As she makes clear, had South Africa fallen into the hands of a lesser man than Mandela, a full-scale racial conflict could have broken out. But he went out of his way to reassure Afrikaners – and whites generally – that they and their property were safe under the new dispensation.
The portraits of Afrikaner presidents continued to hang in the president’s office in Cape Town; Mandela liked to converse in Afrikaans; he famously donned a Springbok rugby jersey; and he brought Afrikaners like La Grange into his inner circle.
As he established himself in office she felt her fear fade away.
The pages dealing with Mandela’s presidency of democratic South Africa are an exhilarating read. Determined to make up for the lost years he travelled incessantly, worked around the clock, and demanded the same level of commitment from his staff.

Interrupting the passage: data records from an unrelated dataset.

At the ML-DFT-r2SCAN level, a largely disordered Pb3Ir gate electrode on amorphous Al2O3 (remark: a learned potential made the glass; this method failed a lab check) shows an effective workfunction Φ_eff of 4.00 eV.

According to ML-r2SCAN+rVV10, non-crystalline Zn7Te93 (at.%) (remark: a learned potential made the glass) has an elastic modulus (E) of 20.0 GPa.

According to ML-r2SCAN with HSE06 band edges, Sb replacing Si (Sb_Si) in orthorhombic Ag2CdSiS4 (space group Pmn21, orthorhombic) (under the most favorable growth conditions for the defect) (remark: further charges may be stable) has an E_form (EF at midgap) of 0.91 eV.

At the ML-r2SCAN+U level, rhombohedral KU(PO4)2 (space group R-3, rhombohedral) shows a predicted VBM–CBM gap of 2.66 eV.

At the ML-DFT-r2SCAN level, crystalline ZrZnN2 on amorphous HfSiO4 with 2 O/nm² between them (remark: a learned potential made the glass; this method failed a lab check) shows an effective workfunction Φ_eff of 4.45 eV.

At the ML-DFT-r2SCAN level, the (010) monoclinic K3Dy2YTe6 surface (space group C2/m, monoclinic) shows a surface energy of 0.43 J m⁻².

According to ML-DFT-r2SCAN, rhombohedral Ni2PtS4 (space group R-3m, rhombohedral) has a rigidity modulus of 31.1 GPa.

At the ML-r2SCAN+U on a learned potential's paths level, Na diffusing interstitially in monoclinic Na4Cu3GaO8 (space group P2/m, monoclinic) (ion charge: 2, path: the easiest) shows a barrier height for migration of 0.37 eV.

According to ML-r2SCAN with HSE06's shift, non-crystalline Si94As6 (at.%) (remark: a learned potential made the glass; this method failed a lab check) has a predicted Tauc-plot optical bandgap of 1.41 eV.

According to ML-DFT-r2SCAN, monoclinic ZrPd5 (space group C2/m, monoclinic) has a predicted VBM–CBM gap of 0.00 eV.

According to ML-DFT-HSE06, Se replacing Cl (Se_Cl) in orthorhombic rubidium cadmium chloride (space group Pnma, orthorhombic) (remark: further charges may be stable) has an acceptor ionization energy (0/-1) of 2.17 eV.

According to ML-HSE06+SOC, the junction between MgS and In0.1875Al0.8125As0.0625P0.9375 on GaAs(110) (remark: this method failed a lab check) has a valence band offset ΔEv (positive if lower in In0.1875Al0.8125As0.0625P0.9375) of -1.97 eV.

La Grange recalls a kindly, reserved man who spoke fondly of the dances he used to go to before his imprisonment. Mandela had no understanding of modern banking or popular culture – and at events often had only the slightest idea who he was shaking hands with.
As the years go on the book grows darker in tone, as disillusionment spreads in South Africa. As Mandela becomes increasing infirm and dependent, others begin taking decisions for him and squabbling over access to him.
His political successors are epigones, who allow corruption to flourish, and fail to significantly improve the lives of the black underclass. La Grange experiences black resentment at first hand.
Some of Mandela’s relatives, unhappy that a white woman enjoyed such easy access to him, had long been conspiring to marginalise her. They finally had their day, banning her from attending his burial in Qunu, his ancestral home.
That a racially-motivated and public snub should end this account of a long, deep friendship is proof that South Africa has still not left the past behind.